University marketers should accept that their brands mean whatever academics want them to, if qualitative research on the thinking of business researchers in two Australian and two UK business schools applies.
A learned reader recommends Sanne Frandsen (Lund University, Sweden), Manto Gotsi (Westminster Business School, London), Allanah Johnston and Andrea Whittle (Newcastle University, UK), Stephen Frenkel (UNSW) and Andre Spicer (University of London) who write in the European Journal of Marketing that “branding emerges as a slippery, loosely bounded concept in (academics’) discourse, sometimes used in connection with reputation, image, ethos or values.”
This is significant, they suggest, as all four schools invested in branding and saw faculty “as key to delivering brand promises.”

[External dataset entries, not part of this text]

According to r2SCAN, CsNbB₂O₆ (Pmn2₁, no. 31) has an atomic volume of 14.8 A^3/atom. Measurements on CsNbB2O6 (Pmn21) find a volume of 14.58 Å³/atom (diffraction). At the r2SCAN+rVV10 level, the (001) facet of WPt intermetallic (Pmma, no. 51) shows a surface energy of 2.85 J/m^2. According to VASP (LAK), the CdSe-on-GaInAs₂ stack (GaInAs₂ strain +2.5%, cation-first sequence) (remark: positive if it keeps its carrier in the second material) has a VB offset of 1.14 eV and an offset between the conduction band minima of -0.248 eV. At the r2SCAN level, Cs₂B₉C₂N₇ (Amm2, no. 38) shows a crystallographic density Dx of 2.62 g/cc, an energy above the lowest-energy combination of other phases of -11 meV per atom and a cohesive energy of 6.36 eV/atom. According to r2SCAN, the (001) surface of tetragonal BaNi2As2 (I4/mmm) (no spin) has a surface energy of 0.73 J/m^2. According to r2SCAN, Eu₂CuAsF₂ (R3m, no. 160) has an E_form of -2.46 eV/atom. At the r2SCAN+rVV10 level, Ba₂Pt intermetallic (Fm3̄m, no. 225) shows an atomic volume of 36.5 A^3/atom. At the PBE level, LuMgIn intermetallic (P6̄2m, no. 189) shows a crystallographic density Dx of 7.07 g/cc, an energy above the lowest-energy combination of other phases of -65 meV per atom, a cohesive energy of 2.98 eV/atom and a DOS at EF of 0.16 per eV per atom. At the r2SCAN level, LaNi4Cd (F-43m) shows an atomic volume of 15.1 A^3/atom. According to r2SCAN, perovskite LaErO₃ has a Wulff shape elongation of 1.04, a flatness of the equilibrium crystal habit of 1.04, a dominant facet family's share of the equilibrium crystal shape (ECS) area of 63 %, an area-weighted mean surface energy from the Wulff construction of 1.19 J/m^2, an energy of formation of a 5 nm nanocrystal of -3.681 eV/atom and an ECS sphericity of 0.92. At the r2SCAN level, yttrium nickel thorium nitride (YNi₂Th₂N₅) (Immm, no. 71) shows a net magnetic moment μ of 0.00 μB/atom. At the r2SCAN+rVV10 level, the (100) surface of ThO (Fm-3m) shows a surface energy of 1.52 J/m^2.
Stillinger-Weber (force field) run on Mo2SSe3, free-standing 2D crystal, under an in-plane biaxial strain of -1.6% finished: E_strained − E_unstrained = 6.708 meV/atom, average in-plane stress (tensile positive) = -2.262 N/m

Calculated properties

GGA-PBEsol gives HfTaGaC (P-3m1) an average DOS within approximately ±0.2 eV of the Fermi level of 0.279 states/eV per atom.

PET-OMat-S (machine-learned potential) predicts that Nb4W2Ta3 (P-3m1) has a Hill shear modulus of 29.21 GPa, a Young's modulus (Voigt–Reuss–Hill average) of 83.50 GPa, an elastic stiffness coefficient c11 of 230.4 GPa, an elastic stiffness coefficient c12 of 173.4 GPa, an elastic stiffness coefficient c13 of 180.4 GPa and an elastic stiffness coefficient c33 of 239.7 GPa.

HSE gives NaIn2Br3 (C2/m) (C2 ordered phase, 50% dissimilar pairs) a density of 4.018 g/cm^3, a mean NN distance of 3.107 Å, a unit cell dimension a of 7.921 Å, a b of 13.57 Å, a c-axis length of 7.998 Å and a cell angle beta (conventional cell) of 108.8 °.

GGA-PBEsol predicts that ordered Mg0.25Cd0.75S (P21/m) has a mean atomic volume of 19.2 Å³ per atom.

According to DFT-r2SCAN, PdPtF6 [R-3] (-0.5% uniaxial strain along [0001]) has a volume per atom of 13 A^3/atom. In the lab, unstrained PdPtF6 (R-3) shows a volume of 13.11 Å³/atom (diffraction). At the PET-OMat-S (machine-learned potential) level, YTiHfIr2 intermetallic [I-4m2, #119] shows a volume per atom of 21 A^3/atom. According to OFR2, ScNi4Ag intermetallic [F-43m, #216] has a volume per atom of 13 A^3/atom. According to DFT-PBEsol, Sr3La4O9 [R3] has a volume per atom of 18 A^3/atom. According to PET-OMat-S (machine-learned potential), hexagonal La2O3 [P-3m1] has a volume per atom of 17 A^3/atom. When La2O3 (Ia-3) is measured, the volume is 18.62 Å³/atom (diffraction). According to DFT-PBEsol, VNb5 intermetallic [Cmmm, #65] (at 7.5 GPa) has a volume per atom of 16 A^3/atom. According to DFT-PBEsol, BaCuGa2 intermetallic [R-3m, #166] has a volume per atom of 23 A^3/atom. At the MS-B86bl level, Fe2P-type Pd2Ge (-3% (0001) biaxial strain) shows a volume per atom of 15 A^3/atom. At the PET-OMat-S (machine-learned potential) level, the strontium zinc silicide SrZnSi [P63/mmc, #194] shows a volume per atom of 24 A^3/atom. At the DFT-PBEsol level, Pt5Cu [P-62m] shows a volume per atom of 15 A^3/atom. At the DFT-PBEsol level, Mg2AuAg intermetallic [P4/mmm, #123] shows a volume per atom of 17 A^3/atom. At the r2SCAN+D3(BJ) level, In2SeS [Cm, #8] shows a volume per atom of 25 A^3/atom. According to DFT-PBEsol, Na2CaSnSTe3 [Cm, #8] has a volume per atom of 36 A^3/atom. At the DFT-HSE06 level, VMnAl2 intermetallic [F-43m, #216] shows a volume per atom of 12 A^3/atom. According to N12, AuCd2AlSe4 [I-42m] has a volume per atom of 26 A^3/atom. According to SG4, HgSnSTe [C2/m, #12] has a volume per atom of 25 A^3/atom.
Simulation summary

crystal & space group & system & theory & theoretical E$_g$^dir [eV] \\
\hline
ordered Na$_{0.5}$Li$_{0.5}$Cl$_{0.5}$I$_{0.5}$ & R3m, No. 160 & at 2 GPa & DFT (LDA) & 3.144 \\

Sn3C2Ge (I-4m2, no. 119), +1.5% uniaxial strain parallel to [110] by PBEsol (remark: doubtful) -> density of electronic states g(E) within roughly 0.2 eV on either side of the Fermi level 0.095 states/eV per atom
Ge2COS (Cc, no. 9), biaxially strained by -1.5% in the (001) plane by MACE-MPA-0 (machine-learned potential) -> total energy per atom referenced to zero strain 2.402 meV/atom, half-trace of the in-plane stress tensor (compression negative) -1.480 GPa
Ga2TeSe, 2D sheet by PBEsol (remark: doubtful) -> electron affinity (EA) 4.4 eV
HfTiOs2As2 (Amm2) by PBEsol (remark: doubtful: the average over energy may be far from the value at the Fermi level itself, and can even change the other way) -> density of electronic states g(E) within roughly 0.4 eV on either side of the Fermi level 0.560 states/eV per atom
cubic YCu₂Er (space group Fm3̄m)
functional: PBEsol
net magnetic moment μ: 0.64 Bohr magnetons per atom

cubic tetrairon nitride (space group Pm3̄m)
functional: revPBE
net magnetic moment μ: 1.75 Bohr magnetons per atom
lab value: saturation moment per atom = 1.77 μB

monoclinic FeCo₅ (space group Cm), +3.6% shear, axes [001] and [010]
functional: PBEsol
net magnetic moment μ: 1.70 Bohr magnetons per atom

tetragonal Li₂MnN₂O₈ (space group P4bm)
functional: PBE+U
net magnetic moment μ: 0.23 Bohr magnetons per atom

CoCuIn2 (space group P-6m2), at 3 GPa
functional: revPBE
net magnetic moment μ: 0.22 Bohr magnetons per atom

hexagonal MnMoCN (space group P6̄m2), +3.38% shear, axes [0001] and [11̄00]
functional: PBEsol
net magnetic moment μ: 0.43 Bohr magnetons per atom

monoclinic VPtTe₄ (space group P2/m)
functional: PBE
net magnetic moment μ: 0.27 Bohr magnetons per atom

ReSeTe (space group P-6m2)
functional: PBE
net magnetic moment μ: 0.08 Bohr magnetons per atom

Fe2Co3O5 (space group C2/m)
functional: PBE+U
net magnetic moment μ: 1.70 Bohr magnetons per atom

orthorhombic AgCuMn₂P₂ (space group Pmm2)
functional: PBEsol
net magnetic moment μ: 0.00 Bohr magnetons per atom

hexagonal LaFe₃Si₂ (space group P6/mmm), biaxial ε_∥ = -2.4%, (0001) plane
functional: rSCAN
net magnetic moment μ: 0.00 Bohr magnetons per atom

trigonal Pd₃Fe₂Ge₄O₁₄ (space group P321)
functional: PBE+U
net magnetic moment μ: 0.17 Bohr magnetons per atom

Simulation summary

Crystal; Theory; Remark; PKa at 25 °C
the aqueous equilibrium [Sc(H2O)7]³⁺ ⇌ [Sc(OH)(H2O)5]²⁺ + H2O + H⁺; PBE0-D3(BJ)/SMD//B3LYP-D4 with no outer waters and a literature proton hydration energy; "the same calculation in ωB97M-V/SMD missed its lab check; the method's mean absolute error on like measurements is 4.1 log units"; -1.2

Computed values

formula & symmetry & system & functional & surface energy [J/m²] \\
\hline
tetragonal Cu₄P₂SbSr & P4/mmm, #123 & (1 0 0) slab, outermost layer a half layer of Cu₂P₂, subsurface SrCu₂Sb & r2SCAN & 0.79 \\
monoclinic PtSnY₂ & P2₁/m, #11 & (1 0 0) slab, outermost layer Y, subsurface Y and PtSn & r2SCAN & 0.91 \\
monoclinic NiPtSb₄ & P2/m, #10 & (1 1 0) slab, outermost layer 2 Sb, subsurface NiPt & r2SCAN & 0.66 \\
monoclinic La₄Ni₂Zn₃ & P2/m, #10 & (1 0 0) slab, outermost layer a half layer of Zn, subsurface La & r2SCAN & 0.86 \\
orthorhombic Mn₃S₈Ta₂ & Pbam, #55 & (1 1 0) slab, outermost layer Mn, subsurface S, S and Ta & r2SCAN & 0.20 \\
orthorhombic Pd₃Sr₃Zn & Cmcm, #63 & (0 0 1) slab, outermost layer a half layer of Zn, subsurface Pd & r2SCAN & 0.74 \\
C6H12CaMnO12 & C2/c & (11-1) surface, ending in H (out of CaCH2O) over O, HO (out of H2O), H (out of H2O), CaCHO (out of CaCH2O) and HO & r2SCAN+U+rVV10 & 0.48 \\
YbB6 & Pm-3m & (110) surface, ending in half a plane of YbB2 over 2 B & r2SCAN & 2.23 \\
tetragonal PSnSr & P4/nmm, #129 & (1 1 0) slab, outermost layer PSnSr, subsurface PSnSr & r2SCAN+rVV10 & 0.54 \\
Hf2TiS6 & C2/m & (20-1) surface, ending in 3 S over Hf2Ti & r2SCAN+rVV10 & 0.16 \\
La2N2Se & C2/c & (001) surface, ending in half a plane of Se over La & r2SCAN & 1.12 \\
tetragonal Cu₂Ho₂In & P4/mbm, #127 & (1 1 0) slab, outermost layer a half layer of In, subsurface Ho & r2SCAN & 1.41 \\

Calculated properties

- Ba3InTe2O9 (P-3m1): r2SCAN resistivity times mean free path along worst axis 41.8 ×10⁻¹⁶ Ω m²
- Y7GeS5 (Cmcm): r2SCAN volume 22.5 Å³ per atom
- Ta2CaO6 (P-31m, No. 162): r2SCAN+SOC valence spin splitting 0.00 meV, valence spin splitting coefficient α 0.00 eV Å, conduction spin splitting 0.00 meV, conduction spin splitting coefficient α 0.00 eV Å
- Pd12Zr3Mg (P4/mmm, No. 123): r2SCAN electrons per atom (filled shells, Zr 4d) 2.8, band centre from the Fermi level (filled shells, Zr 4d) -3.15 eV, electrons per atom (filled shells, Pd 4d) 9.3, band centre from the Fermi level (filled shells, Pd 4d) -2.99 eV
- Nb2TaSi6 (C222, No. 21): r2SCAN elastic constant (C11) 373 GPa, elastic constant (C12) 71.0 GPa, elastic constant (C13) 86.6 GPa, elastic constant (C22) 375 GPa, elastic constant (C23) 84.0 GPa, elastic constant (C33) 476 GPa
- MgLa3O (Pm-3m, No. 221): r2SCAN+rVV10 plasma frequency 4.43 eV, rms Fermi velocity 5.32 ×10⁵ m/s, resistivity times mean free path 13.4 ×10⁻¹⁶ Ω m²
- K2MnSb2Se6 (C2/m): r2SCAN+rVV10 formation energy -0.71 eV per atom
- Tl2Li5 (R-3m, No. 166): r2SCAN absorption of a small sphere in water (400 to 700 nm) 32 μm²/μm³, absorption of a small sphere in water (700 to 1350 nm) 4.5 μm²/μm³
Calculations on neutral Se on the Te site (SeTe) in trigonal Zr₃SSe₄Te (P3m1, #156) (periodic cell with 36 atoms) with rev-vdW-DF2 yield a DOS within ~0.4 eV of EF of 0.162 states/eV per atom.

With AM05, we obtain for tetragonal Ba₃CaMg₄P₄H₄ (I4mm, #107) (remark: doubtful: it includes the strain energy of another functional's geometry) an energy of mixing ΔE_mix (reference states: BaMgPH and CaMgPH, both in space group P4/nmm) of 8.637 meV/atom.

Simulation summary

compound, symmetry, method, result
Y4RhAl3, Pmm2, r2SCAN meta-GGA, magnetic moment per atom 0.07 μ_B/atom
LaAu2GaAl, I-4m2, r2SCAN meta-GGA, formation energy from the elements -0.77 eV/atom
Computed values

Calculations on tetragonal Mo<sub>2</sub>AuGa in P4/mmm with DFT-PBEsol yield an energy of formation of 0.12 eV per atom.

Calculations on monoclinic GaAsP<sub>2</sub>Se<sub>6</sub> in P2<sub>1</sub> with rev-vdW-DF2 yield an energy of formation of -0.07 eV per atom.

Calculations on tetragonal ZnIn<sub>2</sub>S<sub>4</sub> in I-4 with DFT-PBEsol yield an energy of formation of -0.66 eV per atom.

Calculations on NaLiB2O4 in C2 with LAK (remark: doubtful: it includes the strain energy of another functional's geometry) yield an energy of formation of -2.46 eV per atom.

With r2SCAN+rVV10, we obtain for cubic AlV<sub>2</sub>O<sub>4</sub> in Fd-3m (started as Imma) (remark: not the ground state; doubtful: the cell's symmetry or starting geometry may have kept it from a lower structure) an energy of formation of -2.85 eV per atom.

Calculations on trigonal TiSiC<sub>2</sub> in P3m1 with DFT-PBEsol yield an energy of formation of -0.14 eV per atom.

With PET-OMat-S (machine-learned potential), we obtain for monoclinic ordered PbS<sub>0.25</sub>Se<sub>0.25</sub>Te<sub>0.5</sub> in C2 an energy of formation of -0.46 eV per atom.

Calculations on hexagonal La<sub>2</sub>BiInO<sub>6</sub> in P-6m2 with revPBE (remark: doubtful: it includes the strain energy of another functional's geometry) yield an energy of formation of -2.27 eV per atom.

Calculations on In4AlP4As in Imm2 with rSCAN (remark: doubtful: it includes the strain energy of another functional's geometry) yield an energy of formation of -0.43 eV per atom.

Calculations on monoclinic Pd<sub>3</sub>Ir in C2/c with PET-OMat-S (machine-learned potential) yield an energy of formation of 0.07 eV per atom.

Calculations on tetragonal CsScHf<sub>2</sub>O<sub>6</sub> in P4/mmm with MACE-MPA-0 (machine-learned potential) yield an energy of formation of -3.03 eV per atom.

Calculations on rhombohedral NaY<sub>2</sub>FeO<sub>6</sub> in R-3 with DFT-PBEsol yield an energy of formation of -2.47 eV per atom.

Crystal  Space group  Case  Method  Remark  Result
ordered AlSe0.5S0.5  -  As at the S position in a sheet, substituted fraction x = 1/8  PBEsol  -  EA 5.19 eV
monoclinic W3MoSe7Te  Cm  neutral antisite Mo on the Se sublattice (site 3 of 7), pure-element reservoirs, 24-atom supercell  PET-OMat-S (machine-learned potential)  doubtful: it includes the strain energy of another functional's geometry  energy of formation 4.79 eV
ordered In0.5Ga0.5As  -  (100) film, ~12 Å thick ({11-20} of the parent hexagonal lattice), outermost As replaced by Sb  HSE06  -  EA 3.60 eV
In2GaAs3  I-4m2  (100) surface, 4.2 Å film  PBEsol+D3  -  EA 3.69 eV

First-principles data

We ran r2SCAN meta-GGA on a dilute Hf solute in MgSc2NbN4 (Cmmm) and found that its hafnium heat of solution is -3.77 eV, its solution energy of Hf at the solubility limit is -0.24 eV and its volume change per Hf solute atom is 3.0 Å3.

Simulation summary

iron indium oxide (FeInO) [P4/mmm] by r2SCAN+rVV10 => mean Bader basin volume (Fe) 11.5 Å³, mean Bader basin volume (In) 25.5 Å³, mean Bader basin volume (O) 13.1 Å³
K4BiPu3O12 [P-1] by r2SCAN+U => volume 15.7 Å³/atom
CaSc [P4/nmm] by r2SCAN meta-GGA => field gradient Vzz (Ca) -0.96 ×10²¹ V/m², field gradient's asymmetry (Ca) 0.00, quadrupole coupling size (Ca) 0.947 MHz, highest NQR line (Ca) 0.203 MHz, field gradient Vzz (Sc) 1.77 ×10²¹ V/m², field gradient's asymmetry (Sc) 0.00
Sr2GeS4 [Pnma] by r2SCAN+rVV10 => energy above hull 23 meV/atom, cohesive energy 4.53 eV/atom, density 3.14 g/cm³; vs measured: Sr2GeS4 (monoclinic, P21/m): density = 3.51 g/cm³
C10H18O6Zn [P21/c] by HSE06 hybrid DFT => calculated band gap 4.18 eV
Ce2CrIrP2O2 [P-4m2] by r2SCAN meta-GGA => states at Fermi level with spin-orbit coupling 0.69 per eV per atom
intermetallic NbRh2Pt [P4/mmm] by r2SCAN meta-GGA => colour CIELAB (L*) 83, colour CIELAB (a*) 1, colour CIELAB (b*) -2, colour CIELAB (C*) 3
C26H24Br2CuN4O8 [P-1] by r2SCAN+rVV10 => calculated band gap 1.86 eV
FeSe2O5 [Pbcn] by r2SCAN+U shifted to the HSE06 gap => refractive index at 589 nm (along a) 2.08, refractive index at 589 nm (along b) 2.12, refractive index at 589 nm (along c) 2.00
intermetallic LaY2Ni [Pnma] by r2SCAN meta-GGA => mean Bader basin volume (La) 30.1 Å³, mean Bader basin volume (Y) 25.7 Å³, mean Bader basin volume (Ni) 31.0 Å³
intermetallic ScHfGa2 [Amm2] by r2SCAN meta-GGA => interband ε2 (0.5 eV) 50, interband ε2 (0.75 eV) 34, interband ε2 (1 eV) 25, interband ε2 (1.25 eV) 18, interband ε2 (1.5 eV) 17, interband ε2 (2 eV) 14
rubidium zirconium fluoride (Rb5Zr2F13) [C2/m] by r2SCAN meta-GGA => volume 19.0 Å³/atom
intermetallic YPtIn4 [Cmcm] by r2SCAN meta-GGA => mean Bader charge (Y) 1.65 e, mean Bader charge (Pt) -1.60 e, mean Bader charge (In) -0.01 e
silver iron molybdenum oxide (AgFe2Mo3O12) [P-1] by r2SCAN+U => elastic constant (C24) -2.4 GPa, elastic constant (C25) -7.0 GPa, elastic constant (C26) 8.6 GPa, elastic constant (C34) -0.7 GPa, elastic constant (C35) -15.8 GPa, elastic constant (C36) -3.4 GPa
calcium lanthanum telluride (Ca6LaTe8) [Fm-3m] by r2SCAN+rVV10 => shear modulus 17.2 GPa, Young's modulus 44.4 GPa, Poisson ratio 0.29, density 4.57 g/cm³, hydrostatic bulk modulus 35.4 GPa, universal anisotropy index 1.3
Ag3SbSe6Y2 [C2/m] by r2SCAN meta-GGA => mean electron mass 0.43 m_e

Calculated properties

r²SCAN predicts that Ga3Al3In2As8 (space group C2) has a volume per atom of 24 Å3/atom. GGA-PBE predicts that Si3C (space group P3m1) has a volume per atom of 15 Å3/atom. GGA-PBE predicts that GaAl3As2N2 (space group Fmm2) has a volume per atom of 17 Å3/atom. GGA-PBEsol gives TiN (titanium nitride) a volume per atom of 9 Å3/atom. Measurements on TiN (Fm-3m) find a volume of 9.51 Å³/atom (diffraction).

The problem for brand-message keepers and custodians is that academics think the brand should mean what they want, when they think about it all.
The researchers found three responses among interviewed academics to their school brand; ignorance or irrelevance, ok if it advances their careers, a “veneer” separate to “true values’ of school.
This is very bad for branding given; “academic faculty embody the university brand through their research, teaching and wider engagement activities. As such, they can ‘make or break’ any brand promise,” the researchers suggest.
But rather than attempting to convert academics to the faculty faith the researchers argue marketers should make the most of what they have and “allow rather than deny the multiple logics circulating in university settings, leaving the brand open to pluralistic interpretations.” If only because they do not have much choice.
“Top-down sense-giving efforts at branding will elicit more faculty resistance, turning more ambivalent or even positive responses to branding towards more cynical positions.”